[Beowulf] Teaching Scientific Computation (looking for the perfect text)

Nathan Moore ntmoore at gmail.com
Tue Nov 20 13:33:43 EST 2007


I regularly teach a college course in a physics department that deals with
scientific computation.  After students take the course, I expect that
they'll be able to write simple "c-tran" style programs for data analysis,
write basic MD or MC simulations, and be fairly fluent in Mathematica.

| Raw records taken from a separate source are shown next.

DFT results

We ran r²SCAN+rVV10 on CaZnPCl (space group P63mc, hexagonal) and found that its calculated band gap is 1.93 eV.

Computed values

compound  space group  system  functional  remark  result  experiment
ScGaS3  -  neutral Sc-on-Ga antisite in a sheet, 35-atom cell  PBE  -  geometric thickness (center to center of the outermost atoms) 6.112 Å; average outward breathing displacement of the defect's nearest neighbours 0.117 Å; maximum change in position of a host atom 0.168 Å  -
Ti4CN3  C2/m  (010) surface, 6.0 Å film  r²SCAN  doubtful  density of electronic states g(E) within roughly 0.2 eV on either side of the Fermi level 0.500 states/eV per atom  -
RhSn  P213  -  PBEsol  doubtful  density of electronic states g(E) within roughly 0.2 eV on either side of the Fermi level 0.242 states/eV per atom  -
InGa2Al5N8  P-42m  tin substitutional on aluminum (site 2 of 2), 1 in 10  r²SCAN  doubtful: it includes the strain energy of another functional's geometry  energy of substitution 5.60 eV  -
WN2  P63/mmc  -  PBEsol  -  volume 9.4 A^3/atom  WN2 (R-3m): volume 13.18 Å³/atom (diffraction)
In4BiP3  I4mm  -  PET-MAD-S 1.6 (machine-learned potential)  -  incompressibility 34 GPa  -
InAl4P2As3(11-20)  R3m  6.0 Å film  PBE  -  ionization energy 5.44 eV  -
ordered Cs0.75Rb0.25Cl  Im-3m  -  PBEsol  -  effective mass of electrons 0.38 m_0  -
WS2  P63/mmc  sheet, 3 layers  PBE  -  computed min. direct gap 1.851 eV  bulk WS2 (P63/mmc): smallest direct gap 2.0 eV (300 K, A exciton transition energy, exciton binding not added)
ordered InTe0.5Se0.5  R3m  -  PBE+D3(BJ)  doubtful: the gap is so narrow that the bands may be crossed or inverted  computed electronic band gap 0.04 eV  -
Al6P2AsSb3  Pmm2  cadmium substitutional on aluminum (site 5 of 6), 1 in 24  r²SCAN  -  a 4.141 Å; b-axis lattice constant 4.124 Å; lattice parameter c 17.74 Å; mean distance between the dopant and its 4 nearest neighbours 2.750 Å; ΔV/V (per-atom volumes) 0.529 %  -
Ge2SiC  Pmn21  neutral missing carbon atom, 32-atom cell, from the pure elements  LDA  doubtful: it includes the strain energy of another functional's geometry  energy of formation 1.53 eV  -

In the past, I figured that with the breadth of topics included in the
course, Fortran, specifically the basic, simple, and reliable F77 dialect
(w/ some F90 conveniences) was the language to teach.  In my own head, my
rationale was:
- Most students can grasp the basics of fortran in half a day's reading, so
I can spend more class time on science and math (probably because there are
no pointers - I think that C is much harder for students and sometimes
"seems" less like mathematical syntax than f77)
- "Classical Fortran" is a great text and is readable for self-study (I know
of no such text for C/C++)
- several free compilers exist (g95 seems ok so far)
- Netlib, lapack, and numerical recipes cover the math library adequately
- F77 is compiled (Perl/python are too slow for an MD/MC sim and I figure
that students should know at least on compiled language and one scripting
language to be competent)
- MPI is a relatively basic addition to the language (again, no pointers,
allocation, or addressing)

After reflection though, I've started to wonder about the wisdom of my
choice.  Specifically (like RGB), I love the GSL library, and extending GSL
to fortran in an intro class is non-trivial.  Additionally, most vendors
supply "fast" hardware libraries in C (I may be ignorant, but if a student
wants to call an AMD ACML fast-math function(
http://developer.amd.com/acml.jsp), or write a linear algebra function to
run on a graphics card(http://developer.nvidia.com/object/cuda.html), the
vendors seem to assume that you'll write the code in C).

Also, and more relevant, I assume that most employers word-associate
"Fortran is to backwards as C is to competence".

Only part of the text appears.